Appellant was indicted in the Butler Circuit Court on charges of trafficking in cocaine and trafficking in marijuana. He pled guilty to trafficking in cocaine, at which time one charge of trafficking in marijuana was dismissed and a second charge of trafficking in marijuana was remanded to the Butler District Court for further disposition. After pleading guilty to the charge in district court, appellant sought probation in both courts.
On September 11, 1981, the circuit court denied appellant’s request for probation and sentenced him to five years’ imprisonment. *663Approximately one month later, his motion for probation was denied by the district court which sentenced appellant to twelve months to be served consecutively with the circuit court sentence. The circuit court granted appellant shock probation on October 27,1981, and ordered him released from custody. The district court subsequently refused to reconsider the sentence on the misdemeanor charge and ordered appellant to commence serving the sentence imposed.

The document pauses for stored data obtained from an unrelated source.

First-principles data

a-InGaZnO₄ at a low density of 4.75 g/cm³, O atom (neighbours Ga at 1.83 Å (which has 4 O), Ga at 1.85 Å (4 O), In at 2.18 Å (5 O), In at 2.40 Å (6 O); 2.96 Å from the defect) at interstitial H (charge -1; as H on metal; nearest metals Ga at 1.6 Å, In at 2.9 Å, Zn at 2.9 Å, In at 3.1 Å and Zn at 3.1 Å) | LAK on r2SCAN geometries (remark: such values missed their lab check; a learned potential made the glass; the structure isn't a minimum in HSE06; usually not the lowest form at this charge; includes a lasting rearrangement of the glass; the sign means little, as η is near 1) | oxygen-17 quadrupolar coupling C_Q: 2.35 MHz | quadrupole asymmetry parameter η: 0.94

DFT results

DFT-r2SCAN run on monoclinic Zr₅O₂N₅ (C2/m) finished: K0 = 239 GPa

First-principles data

formula	symmetry	system	experimental value	method	remark	result
orthorhombic B4N3P	Amm2	substitutional Si on the P site, site fraction 1/8	-	HSE06	-	computed largest spacing between adjacent energy levels near the Fermi level 0.207 eV; computed energy gap between occupied and unoccupied states 0.000 eV
monoclinic CaLa2Ni4Ga2	C2/m	substitutional Mn on the Ni site (4-fold site), site fraction 1/12	-	HSE06	-	N(E) within ~0.4 eV of E_F 0.460 states/eV per atom; spin polarization around the Fermi energy -1.76 %; net magnetic moment of the simulation cell (spin only) 4.008 Bohr magnetons; maximum atom-resolved spin moment 4.275 Bohr magnetons
pyrite-type zinc peroxide	-	(110) face, 8.6 Å slab	-	mTASK	-	electron affinity χ 2.2 eV
W2IrPt	P4/mmm	-	-	PBEsol	-	N(E) within ~0.2 eV of E_F 0.572 states/eV per atom; average Fermi velocity 5.015 10⁵ m/s; G_VRH 188.9 GPa; aggregate Young's modulus Y (VRH) 479.0 GPa; stiffness matrix element C11 712.8 GPa; stiffness matrix element C12 90.82 GPa
monoclinic AuAlSeS	Cm	-	-	r2SCAN	doubtful	hole effective mass m_h* harmonically averaged over directions 0.587 m₀
PtNi3	R-3m	-	-	LDA	doubtful: it includes the strain energy of another functional's geometry	ΔE_f 0.1 eV atom⁻¹
yttrium orthoaluminate perovskite	-	-	longitudinal speed of sound = 8.127 km/s (isotropic value from measured K), transverse speed of sound = 4.57 km/s (perovskite structure, polycrystal)	PBEsol	-	G_VRH 118.3 GPa; aggregate Young's modulus Y (VRH) 297.1 GPa; VRH Poisson's ratio 0.256; polycrystalline longitudinal sound velocity 8.195 km/s; transverse elastic wave velocity in the polycrystal 4.692 km/s; elastic Debye temperature θ_D 717.2 K
orthorhombic AgCuNiSn	Ama2	(010) face, 13.4 Å slab	-	r2SCAN	-	work function Φ 4.4 eV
Computed values

compound  symmetry  method  remark  enthalpy of mixing ΔH$_{mix}$ from the Im$\bar{3}$m end members LiBa$_4$Bi$_3$O$_{12}$ and LiSr$_4$Bi$_3$O$_{12}$ [meV atom⁻¹]
LiBaSr$_3$Bi$_3$O$_{12}$  R$\bar{3}$m  optB88-vdW  doubtful: it includes the strain energy of another functional's geometry  1.204
LiBa3SrBi3O12  R-3m  DFT-PBEsol  doubtful: the cell and its end members may not have kept one structure  0.444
According to r2SCAN+rVV10, MoNi2ZnP3 in R3m has a mean atomic volume of 13.4 A^3/atom. According to r2SCAN+rVV10, Pd<sub>2</sub>NbYSe<sub>5</sub> in P1 has a maximum local magnetic moment of 0.19 μB, a magnetisation μ<sub>0M</sub> of 0.01 T and an absolute spin polarisation at the Fermi level of 16 %. According to r2SCAN+rVV10, MgAuInSe2 in P21/m has a mean atomic volume of 23.6 A^3/atom. At the DFT (r2SCAN) level, Pd<sub>6</sub>NiB in R-3 shows a mean atomic volume of 13.8 A^3/atom. According to DFT (r2SCAN), wurtsalt ZrZnN<sub>2</sub> has a D<sub>calc</sub> of 6.24 g/cm^3, an energy relative to competing phases of -57 meV per atom and a cohesion energy of 5.31 eV atom⁻¹. According to DFT (r2SCAN), Fe<sub>9</sub>Lu<sub>2</sub>B in P6/mmm has a D<sub>calc</sub> of 8.81 g/cm^3, a cohesion energy of 4.83 eV atom⁻¹ and a DOS at E<sub>F</sub> of 0.507 per eV per atom. When RhLa (Cmcm) is measured, the formation enthalpy is -113 kJ/mol (298 K, high temperature calorimetry). According to DFT (r2SCAN), RhLa in P6<sub>3</sub>/mmc has an enthalpy of formation of -0.53 eV atom⁻¹. According to DFT (r2SCAN), AuCs in Fm-3m has a magnetic moment per atom of 0.00 μ_B/atom.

The circuit court denied appellant’s petition for writ of habeas corpus on the ground that shock probation did not constitute “service of a sentence as contemplated by KRS 532.110.” From that order, appellant prosecutes this appeal.

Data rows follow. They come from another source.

Simulation summary

[r2SCAN+rVV10 shifted to the HSE06 gap] C11H17NO4 (#9): refractive index in the long-wavelength limit = 1.58, high-frequency dielectric constant = 2.49, index of refraction n for 589 nm light = 1.59, birefringence Δn at long wavelengths = 0.104, Δn(589 nm) = 0.110, V-number = 60
[r2SCAN+rVV10] Rb3Tl4InI8 (R-3m): EFG tensor eigenvalue V_zz for Rb = 0.48 ×10²¹ V/m², Rb-site field-gradient asymmetry parameter = 0.86, absolute value of the nuclear quadrupole coupling constant of rubidium = 1.55 MHz, Rb NQR frequency ν_NQR (highest line) = 0.868 MHz, EFG tensor eigenvalue V_zz for In = -0.42 ×10²¹ V/m², In-site field-gradient asymmetry parameter = 0.00
[r2SCAN+rVV10] Y8As3PSe3 (R-3m): mean atoms-in-molecules (AIM) basin volume for Y = 18.5 Å^3, mean atoms-in-molecules (AIM) basin volume for As = 33.6 Å^3, mean atoms-in-molecules (AIM) basin volume for P = 30.5 Å^3, mean atoms-in-molecules (AIM) basin volume for Se = 32.5 Å^3
[r²SCAN] Ca3YNi8 (#160): formation enthalpy = -0.2 eV/atom
[r²SCAN] MgGe(BO3)2 (R-3): K_0 = 168 GPa
[r2SCAN+U+rVV10] CsTiI3 (#15): hole mass 2° off the c-axis = 2.4 m₀, effective mass of holes at 2° to the bc-plane normal = 7.8 m₀, effective hole mass parallel to b = 34 m₀
[r2SCAN+U+rVV10] Tl4CrBr7 (#12): shortest Cr–Br distance = 2.52 angstrom, shortest Tl–Br distance = 2.96 angstrom
[r²SCAN] TiVRhGa (#216): mean atoms-in-molecules (AIM) basin volume for Ti = 10.1 Å^3, mean atoms-in-molecules (AIM) basin volume for V = 12.1 Å^3, mean atoms-in-molecules (AIM) basin volume for Rh = 20.7 Å^3, mean atoms-in-molecules (AIM) basin volume for Ga = 14.7 Å^3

Calculated properties

* NaLaScNbO₆ in R3: MACE-MPA-0 (machine-learned potential) bulk modulus 86 GPa
* In₄P₂AsSb in I4̄: PET-OMAD-S (machine-learned potential) bulk modulus 53 GPa
* Ta₃VRh₄ in I4/mmm: PET-OMat-S (machine-learned potential) bulk modulus 221 GPa
* Sr3CaCl8 in Pm-3m: rVV10 bulk modulus 40 GPa
* Zn2NiSi in P63/mmc: MACE-MPA-0 (machine-learned potential) bulk modulus 132 GPa
* Cd2HgZnTe4 in Amm2: DFT (PBEsol) bulk modulus 43 GPa
* La₃YAl₄S₁₂ in Pm: DFT (PBEsol) bulk modulus 86 GPa
* Zr₄Si₃Ge₅ in Cm: DFT (PBEsol) bulk modulus 125 GPa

Simulation summary

Compound	Space group	Case	Method	Mean atomic volume [Å^3/atom]
SrAu2As2	P4/nmm	-	DFT (PBE)	22.7
Ni₃Sn₂Bi₂	C2/m	+1.5% biaxial strain in the (001) plane	DFT (PBEsol)	19.2
Mg₆ZnO₇	C2/m	-0.5% biaxial strain in the (100) plane	DFT (PBEsol)	9.3
TaMoIr₃Co₃	Amm2	-0.75% biaxial strain in the (010) plane	MACE-MPA-0 (machine-learned potential)	13.4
Calculated properties

TiPtGe(110)/phosphorus pentoxide (100) heterojunction | r²SCAN+rVV10 with HSE06 band edges | valence-band edge of the film above that of the substrate: 6.71 eV | conduction-band edge of the film above that of the substrate: 0.61 eV
praseodymium scandate (100)/tetragonal barium titanate (110) heterojunction | r²SCAN+rVV10 with HSE06 band edges (remark: 4f levels left out) | valence-band edge of the film above that of the substrate: -0.19 eV | conduction-band edge of the film above that of the substrate: 2.59 eV
AgScSe2(0001)/tantalum(V) nitride (001) heterojunction | r²SCAN+rVV10 with HSE06 band edges | valence-band edge of the film above that of the substrate: 0.73 eV | conduction-band edge of the film above that of the substrate: -0.16 eV
calcium metaantimonate (10-12)/zinc germanium phosphide (100) heterojunction | r²SCAN+rVV10 with HSE06 band edges | valence-band edge of the film above that of the substrate: -3.85 eV | conduction-band edge of the film above that of the substrate: -0.91 eV
trigonal silicon nitride (10-10)/SrMg2As2(0001) heterojunction | r²SCAN+rVV10 with HSE06 band edges | valence-band edge of the film above that of the substrate: -2.03 eV | conduction-band edge of the film above that of the substrate: 2.26 eV
CZTS(100)/barium antimonate (10-12) heterojunction | r²SCAN+rVV10 with HSE06 band edges | valence-band edge of the film above that of the substrate: 3.22 eV | conduction-band edge of the film above that of the substrate: -0.31 eV
cadmium germanium arsenide (100)/aluminum arsenide (100) heterojunction, coincidence cell 2 | r²SCAN+rVV10 (remark: not checked against measurements) | valence-band edge of the film above that of the substrate: 0.55 eV | conduction-band edge of the film above that of the substrate: -1.01 eV
copper germanium sulfide (010)/copper(I) chloride (110) heterojunction | r²SCAN+rVV10 with HSE06 band edges | valence-band edge of the film above that of the substrate: 0.45 eV | conduction-band edge of the film above that of the substrate: -0.68 eV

DFT results

We ran rVV10 on AlSiTe₃ [C2/m, no. 12] (remark: without LO-TO splitting) and found that its highest zone-center phonon frequency is 467 cm⁻¹.

When RuRb₂Br₆ [Fm3̄m, no. 225] is calculated with PBEsol+DMFT, the largest lasting moment of a d shell in the paramagnet is 1.766 μB and the largest instantaneous moment of a d shell is 2.157 μB.

When Rh2ZnAl [P4/mmm] is calculated with BEEF-vdW, the calculated band gap is 0.00 eV.

When HfIn2Ga [I-4m2] is calculated with HISS, the volume is 20.3 Å³ per atom.

When AgPtW [P4/nmm, no. 129] is calculated with GGA-PBEsol, the elastic constant C33 is 290.8 GPa, the elastic constant C44 is 72.60 GPa, the Poisson's ratio (Hill average) is 0.334, the longitudinal speed of sound in a polycrystal is 4.321 km/s, the transverse speed of sound in a polycrystal is 2.155 km/s and the elastic Debye temperature is 287.7 K.

When ordered Mn₂Ga₀.₅Al₀.₅ [Cmmm, no. 65] is calculated with PET-OMat-S (machine-learned potential), the formation energy is -0.21 eV per atom.

We ran GGA-PBEsol on Cu2Sb-type AlMnGe [P4/nmm, no. 129] (uniaxial strain ε = -2% along [001]) and found that its lowest optical phonon at the zone centre (negative if imaginary) is 123.0 cm⁻¹.

When Tl₂VF₄ [I4/mmm, no. 139] ((001)-plane biaxial strain: +1.6%) is calculated with HISS, the calculated band gap is 2.20 eV.

When Ca₂SrTeO₆ [R3̄, no. 148] is calculated with r²SCAN, the static dielectric constant is 11.3.

As measured, unstrained RuB (P-6m2) has a = 2.851, c = 2.855 Å (experimental value quoted from the source's ref. 10). We ran r²SCAN on RuB [P6̄m2, no. 187] ((101̄0)-plane biaxial strain: +2%) and found that its lattice constant c is 2.902 Å, its density is 8.992 g/cm³, its mean distance to the nearest neighbour is 2.189 Å, its shortest distance from Ru to its first shell of neighbours is 2.189 Å, its longest distance from Ru to its first shell of neighbours is 2.208 Å and its strain normal to the (10-10) plane is -1.222 %.

We ran r²SCAN on Cu₂SiS₂Te [Imm2, no. 44] and found that its highest zone-centre vibration of the computed cell is 523.8 cm⁻¹.

When ZnLi₄As₂ [R3̄m, no. 166] is calculated with PET-MAD-S 1.6 (machine-learned potential), the lowest optical phonon at the zone centre (negative if imaginary) is 36.62 cm⁻¹.

When SnFeRuZr [F4̄3m, no. 216] is calculated with r2SCAN+rVV10, the volume is 15.7 Å³ per atom.

When ZnHg3S3Te [Pmn21] is calculated with r²SCAN (remark: without LO-TO splitting), the highest zone-center phonon frequency is 295 cm⁻¹.

We ran GAM on Al₂In₂PSb₃ [P4̄m2, no. 115] (remark: doubtful: the gap is so narrow that the bands may be inverted) and found that its mean electron effective mass is 0.03 electron masses.

When Mg₂Ge₄S₃Se₃ [Cm, no. 8] is calculated with rev-vdW-DF2 (remark: doubtful: it includes the strain energy of another functional's geometry), the formation energy is -0.66 eV per atom.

KRS 532.110(1) provides that when multiple sentences are imposed for commission of more than one crime, such multiple sentences may run concurrently or consecutively as the court shall determine, except that:
A definite and an indeterminate term shall run concurrently and both sentences shall be satisfied by service of the indeterminate term; ....
An indeterminate sentence is defined in the statutes as a sentence of imprisonment for a felony and a definite term of imprisonment is defined as a sentence for a misdemeanor.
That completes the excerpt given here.